Original Release: Interplay, 1997, PC / Mac
Other Releases: iOS (2012), Android (2013)
A riff on Death Race 2000 that has you going cross-country running down innocent bystanders for bonus points.
Death Race 2000 (PC, Interplay, 1997)
Where to Buy: Amazon
How to Emulate: DOS Emulation Page
Review by: C. M0use
Carmageddon is basically a gaming take on cult ’70s film Death Race 2000, which was an over-the-top satire set in a dystopian America. In both the game and movie street races are held through populated areas, with points being awarded for hitting anyone and everyone unfortunate enough to be along the track when the cars come through.
Unlike Death Race 2000, however, there’s no social commentary to be found in Carmageddon. It is instead exactly what the movie was satirizing – mindless entertainment based on the vehicular slaughter of people, albeit virtual. Now, I’m not here to moralize about that, nor did I give the game the Ugh Face because of it. I just think it’s worth noting, as no other review I’ve read has seemed to bother to.
No, the major problem with Carmageddon is not the complete moral bankruptcy, but rather that’s it’s very sludgy, overly simplistic and just not much fun to play unless you’ve got some kind of fetish for splattering low-detail people with a car. It appears that the designers just thought that the “Death Race” concept alone, combined with decent-ish processor-straining graphics (for the time), would carry it through to sales victory.
The game gives you a series of 36 courses that you race through repeatedly, with the only over-arching goal being to work your way up the rankings from #99 to an eventual #1. Placing high in races gets you cash prizes, which you use to repair damage and upgrade.

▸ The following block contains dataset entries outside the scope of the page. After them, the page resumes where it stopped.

crystal  symmetry  functional  result
monoclinic Hf2PdSi2  C2/m  ML-r2SCAN  ε_2^inter(2 eV) 20.1
monoclinic K2MnMoO6  P2_1/c  ML-HSE06  below-gap reflectance 0.148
Estimates, from a fitted model

# ML-estimated total thermal conductivity [W/(cm K)]; ML-estimated enthalpy of formation [eV/atom]; ML-estimated Young's modulus [GPa]; ML-estimated highest optical mode frequency [cm-1]; ML-estimated shear modulus [GPa]
Na₀.₉₇K₀.₀₃Br is 0.021 -1.88 27.9 150 11.4
SiH6C2O (P-1) is 0.035 -0.51 14.6 3100 5.9
VSbPt is 0.045 -0.45 116 230 43.1
Te₁.₃₃PdSe₀.₆₇ is 0.16 -0.31 60 200 21.9
CdZrAs (No. 216) is 0.10 -0.74 125 250 48.4
In₃Y₅O₁₂ is 0.077 -3.18 170 640 63
ZrMgKSrN₃ is 0.026 -1.10 134 670 53
KSmMo₂O₈ is 0.027 -2.54 67 920 25.8
Cd2Ti16Sn3Sb8 is 0.041 -0.58 147 330 57
KY₀.₇Bi₀.₃O₂ (No. 15) is 0.014 -2.53 95 570 36.6
P₂PdS₆ is 0.08 -0.31 27.8 590 10.9
Cu₂Li₂O₃ is 0.047 -1.42 107 690 40.3
CaKF₃ is 0.044 -3.74 70 380 28.1
CoTiGe is 0.043 -0.63 217 340 81
LiCaF₃ is 0.038 -3.82 106 430 44.1
VNaTeO₆ is 0.035 -1.82 91 890 36.2
MoErClO₄ is 0.030 -2.66 71 890 27.1
BiZnK is 0.021 -0.36 36.7 170 14.9
Sc₇La₈S₂₂ is 0.017 -2.37 93 370 37.3
Nd2O2.8Se0.2 is 0.031 -3.73 144 520 55
Cd0.75Mg0.25Te (F-43m) is 0.024 -0.63 36.4 250 13.5
Zn8Sn3Si is 0.23 0.00 80 240 31.3
NaCSO₃F₃ is 0.013 -1.71 14.0 1500 5.9
Nd₂BaO₄ is 0.017 -3.50 131 550 51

Approximate values from a learned model for known or invented materials (not simulated directly):

ML-r2SCAN predicts that tetragonal Y2PdAg3Ga4 (space group P-4m2) has a states at Fermi level of 0.49 per eV per atom.
ML-r2SCAN gives Nb2Cr3InCo3C4 (space group P4) a cohesive energy of 5.5 eV/atom.
ML-r2SCAN+rVV10 predicts that the osmium(0001)–tungsten monoboride (112) interface has a spacing of 1.7 Å.
ML-r2SCAN gives Ba8Hf3Sn5O24 (space group I41/a) a density of 7.5 g/cm³.
ML-r2SCAN predicts that orthorhombic ScMnCu (space group Pmc21) has a lead of parallel spins over the best other order of -94 meV per magnetic atom.
ML-r2SCAN gives Cu2Al2O5 (space group P-1) a vibrational free energy (50 K) of 77 meV/atom.
ML-r2SCAN predicts that monoclinic ordered LiYMg0.5Zn3.5P2O11 (space group P21) has an electron Frohlich coupling of 2.4.
ML-r2SCAN predicts that tetragonal Sc4Cr2O (space group I4/mmm) has an elastic constant (C12) of 45 GPa.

Picture GTA 3 or Driver, but with no driving technique whatsoever except “accelerate”, “brake”, and “turn slowly left-right” – racing has literally been simplified to using only the joystick or arrow keys and nothing else.
The handling does get better as the game goes on and you upgrade, but it takes so long and requires you to grind through so many painful races with terrible play control that it really isn’t worth it. Turning left-right is incredibly sludgy at any amount of speed and there are a lot of little obstacles to avoid, not to mention the other cars which constantly try to ram you when they’re nearby. If you hit something you come to a dead stop, and it takes forever to reverse and re-accelerate. And if you get hung up on one of the many barriers that point you to the next turn, you might as well just reset the game because you’re never getting off of those things.

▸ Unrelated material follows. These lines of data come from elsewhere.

Tl2Co3F8 in C2/m | ML-r2SCAN+U | mean electron effective mass: 1.05 electron masses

Crystal & Symmetry & Case & Method & Remark & Result \\
\hline
a-Se-S-Ge (38 at.% S and 13 at.% Ge, balance Se) & - & - & ML-r²SCAN+rVV10 & a learned potential made the glass & Young's modulus 11 GPa \\
(001)-oriented CrSbO₃ surface & Pnma, #62 & - & ML-r²SCAN+U & - & surface energy 0.6 J/m² \\
(100)-oriented Hg₃CuS₄ surface & P4₂/m, #84 & - & ML-r2SCAN meta-GGA & - & work function 5.4 eV \\
Zn2NiIr2Pt & F-43m & (111) surface & ML-RPBE & - & adsorption energy of H by RPBE -0.5 eV \\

Estimates, from a fitted model

# ML-estimated energy of formation [eV per atom]; ML-estimated heat conductivity [W m⁻¹ K⁻¹]; ML-estimated melting point [kelvins]; ML-estimated hardness [GPa]
iridium(II) sulfide (IrS), -0.36 32 1736 8.1
NbH<sub>5</sub>, 0.05 16 481 2.95
Ti<sub>2</sub>MnSi, -0.55 14 1908 12.4
AlEr<sub>2</sub>O<sub>2</sub>F<sub>5</sub>, -4.11 2.9 1739 6.5
Rb2LiN, -0.06 1.7 672 1.22
dithallium trisulfide (Tl<sub>2</sub>S<sub>3</sub>), -0.24 0.74 663 0.63
Cr<sub>4</sub>Ge<sub>3</sub>, -0.10 2.4 1332 5.5
CdSb<sub>2</sub>F<sub>12</sub>, -2.35 1.7 610 1.54
iron triiodide (FeI<sub>3</sub>), -0.30 1.1 619 0.91
Mn<sub>9</sub>H<sub>2</sub>C<sub>9</sub>Se, -0.01 5.8 1403 8.4
K7CeTl2F16, -2.94 1.2 983 1.20
AlSi<sub>2</sub>, 0.03 55 970 5.7
K3Mn2Br7, -1.65 0.9 823 0.370
ZrC<sub>0.792</sub>Pt<sub>0.198</sub> (Fm-3m, No. 225), -1.07 17 2915 11.9
Ti<sub>2</sub>CeS<sub>6</sub>, -1.66 1.6 1451 2.39
Mn<sub>2</sub>ClF<sub>15</sub>, -1.80 1.4 303 1.52
LiCd, -0.28 90 794 0.56
RbInH2N2, -0.22 3.2 760 2.94
ReF<sub>4</sub>AsO<sub>4</sub>, -1.82 2.0 540 2.05
platinous iodide (PtI<sub>2</sub>) (P4<sub>2</sub>/mnm, No. 136), -0.16 2.6 806 0.93
CdRb<sub>2</sub>Br<sub>4</sub>, -1.67 0.68 776 0.331
Cl<sub>3</sub>W, -0.96 3.2 705 1.83
Ba3MnGa3NiN8, -0.67 3.7 1551 8.5
Cu<sub>0.92</sub>Co<sub>2.07</sub>S<sub>3.6</sub>Se<sub>0.4</sub>, -0.49 5.3 1245 4.97
Au<sub>5</sub>Ni, 0.03 110 1171 2.01
SrAl<sub>3</sub>, -0.26 21 1275 3.44
Hf<sub>5</sub>Cl<sub>3</sub>, -1.19 4.0 1720 3.27
zinc chromate(VI) (ZnCrO<sub>4</sub>), -1.72 3.5 1098 5.6
Sc3BiP2, -1.42 14 2069 5.5
Ag0.79As0.21, 0.04 20 912 1.46
Ba<sub>3</sub>As<sub>2</sub>Se<sub>4</sub>O<sub>4</sub>, -1.86 1.3 1157 2.54
Rb<sub>2</sub>Sb<sub>3</sub>, -0.40 0.9 812 1.20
| Formula | Symmetry | Method | Hydrostatic pressure coefficient of the energy gap [meV/GPa] |
|---|---|---|---|
| orthorhombic TiSnO$_{4}$ | Pmn2$_{1}$ | ML-r²SCAN | 11 |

{"formula": "glassy 27.4In2O3-38.2SnO2-34.4ZnO (mol%)", "xc": "ML-r²SCAN+rVV10", "remark": "a learned potential made the glass", "mass density [g/cm³]": 6.6}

# Neural-network predictions for materials that may not exist

crystal; symmetry; case; method; remark; result
C12H11BrN2O; P-1; (1-21) surface, from the bulk band edges; ML-r2SCAN; -; ionization energy 5.7 eV
TiVSe₄ bilayer; -; -; ML-r2SCAN+rVV10; this method failed a lab check; interfacial work of separation 0.35 J m-2
La4Ti14MnRuN20; P3121; -; ML-r2SCAN; -; estimated band-gap energy 0.0 eV
Sm2O3; C2/m; -; ML-r2SCAN; -; effective mass of holes 3.2 m_0
InMgYCl₆; P-31c, #163; -; ML-r2SCAN+rVV10; -; CBM effective mass 1.8 m_0
TlCaLaBr6; P3; -; ML-r2SCAN; -; CBM effective mass 22 m_0
AlMn₂AuS₄; I-4, #82; -; ML-r2SCAN; -; G 18 GPa
HoAlMg₂O₅; Pnma, #62; -; ML-r2SCAN; -; ion-clamped dielectric constant (r²SCAN) 3.4
TiCo₄O₈; C2/m, #12; -; ML-r2SCAN; -; bulk modulus B_0 166 GPa
Pt₉V₂Ti; C2/m, #12; -; ML-r2SCAN; -; electrical resistivity at 300 K 36 uOhm cm
Sc2GaAlTe6; P21/m; interstitial H; an ML model of the study of a defect (r2SCAN, against HSE06's band edges); further charges may be stable; defect formation energy (DFE) with E_F at the center of the band gap, under defect-favoring growth conditions 1.5 eV
Fm-3m TiC(100) on Pnma BiF3(010); -; -; ML-r2SCAN+rVV10; this method failed a lab check; separation work 0.8 J m-2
# Predictions of a model fitted to DFT for known or invented materials (not first-principles results)

Calculations on the ZrRu(110) [Pm$\bar{3}$m]/Si$_{3}$Ge(112) [P$\bar{4}$m2] [diamond structure (110)] contact with ML-r2SCAN+rVV10 with HSE06 band edges (remark: this method failed a lab check) yield an electron barrier of 0.33 eV.

With ML-r2SCAN+rVV10 with HSE06 band edges, we obtain for the Ti$_{2}$AlC(0001) [P6$_{3}$/mmc]/ScAuSn(110) [F$\bar{4}$3m] contact (remark: this method failed a lab check) an electron barrier of 0.23 eV.

Calculations on the ScGe$_{2}$(010) [Cmcm]/TbAsO$_{4}$(110) [I4$_{1}$/amd] contact with ML-r2SCAN+rVV10 with HSE06 band edges (remark: this method failed a lab check; 4f levels left out) yield an electron barrier of 1.02 eV.

With ML-r2SCAN+rVV10 with HSE06 band edges, we obtain for the In(101) [I4/mmm]/Bi$_{2}$Se$_{3}$O$_{10}$(110) [C2/c] contact (remark: this method failed a lab check) an electron barrier of 1.06 eV.

With ML-r2SCAN+rVV10 with HSE06 band edges, we obtain for Pm-3m Ti3AlN(100) on F-43m BeSe(110), fit 2 (remark: this method failed a lab check) an electron barrier of 1.15 eV.

Calculations on Fm-3m ScSb(100) on Pnma SrSnO3(010) with ML-r2SCAN+rVV10 with HSE06 band edges (remark: this method failed a lab check) yield an electron barrier of -0.01 eV.

With ML-r2SCAN+rVV10 with HSE06 band edges, we obtain for the ScPd$_{3}$(110) [Pm$\bar{3}$m]/Te$_{4}$O$_{9}$(0001) [R$\bar{3}$] contact (remark: this method failed a lab check) an electron barrier of 0.56 eV.

With ML-r2SCAN+rVV10 with HSE06 band edges, we obtain for the Sb$_{2}$Te(0001) [P$\bar{3}$m1]/GaAs(111)B [F$\bar{4}$3m] contact, coincidence cell 2 (remark: this method failed a lab check) an electron barrier of 1.14 eV.

Calculations on the NdHg(111) [Pm$\bar{3}$m]/RuGa$_{2}$(111) [Fddd] contact with ML-r2SCAN+rVV10 with HSE06 band edges (remark: this method failed a lab check; 4f levels left out) yield an electron barrier of 0.86 eV.

Calculations on the Hf$_{5}$Ge$_{3}$(10$\bar{1}$0) [P6$_{3}$/mcm]/NaBr(100) [Fm$\bar{3}$m] contact, coincidence cell 2 with ML-r2SCAN+rVV10 with HSE06 band edges (remark: this method failed a lab check) yield an electron barrier of 0.56 eV.

Calculations on P63/mmc Zr(10-10) on I4/mcm Ba3SiO5(001) with ML-r2SCAN+rVV10 with HSE06 band edges (remark: this method failed a lab check) yield an electron barrier of 1.96 eV.

Calculations on C2/m CuAl(10-1) on Immm CsS(011) with ML-r2SCAN+rVV10 with HSE06 band edges (remark: this method failed a lab check) yield an electron barrier of 1.71 eV.

With ML-r2SCAN+rVV10 with HSE06 band edges, we obtain for the Rh$_{2}$P(111) [Fm$\bar{3}$m]/BaF$_{2}$(111) [Fm$\bar{3}$m] contact (remark: this method failed a lab check) an electron barrier of 3.26 eV.

With ML-r2SCAN+rVV10 with HSE06 band edges, we obtain for the Ta$_{2}$GaC(0001) [P6$_{3}$/mmc]/VFeSb(100) [F$\bar{4}$3m] contact (remark: this method failed a lab check) an electron barrier of 0.65 eV.

With ML-r2SCAN+rVV10 with HSE06 band edges, we obtain for the LaZn$_{5}$(10$\bar{1}$0) [P6/mmm]/BaSnO$_{3}$(100) [Pm$\bar{3}$m] contact (remark: this method failed a lab check) an electron barrier of -0.70 eV.

Calculations on I41/amd YSi2(103) on I-42d SiO2(101) with ML-r2SCAN+rVV10 with HSE06 band edges (remark: this method failed a lab check) yield an electron barrier of 2.87 eV.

A couple of things I do like are the active portrait of the driver that’s always present in the upper-left (which responds to game events by doing things like looking over their shoulder at splattered peds and bucking forward when hit), and the wide range of designs of the car roster, which draw inspiration from everything from real-life hoopties to cars from Death Race 2000. The backgrounds also all tend to be quite decent, but this was at the cost of requiring an absolutely top-flight machine and graphics card when the game came out.
My overall impression of Carmageddon is that it was more interested in being the winner of the “shock and nihilism” contest started by Mortal Kombat in the ’90s than it was about actually being a solid, playable racing game with depth. Unless you jag off to the idea of splattering Grandma with a 100 mph roadster, there’s really nothing on offer here but a racing game that struggles to have mediocre, simplistic gameplay.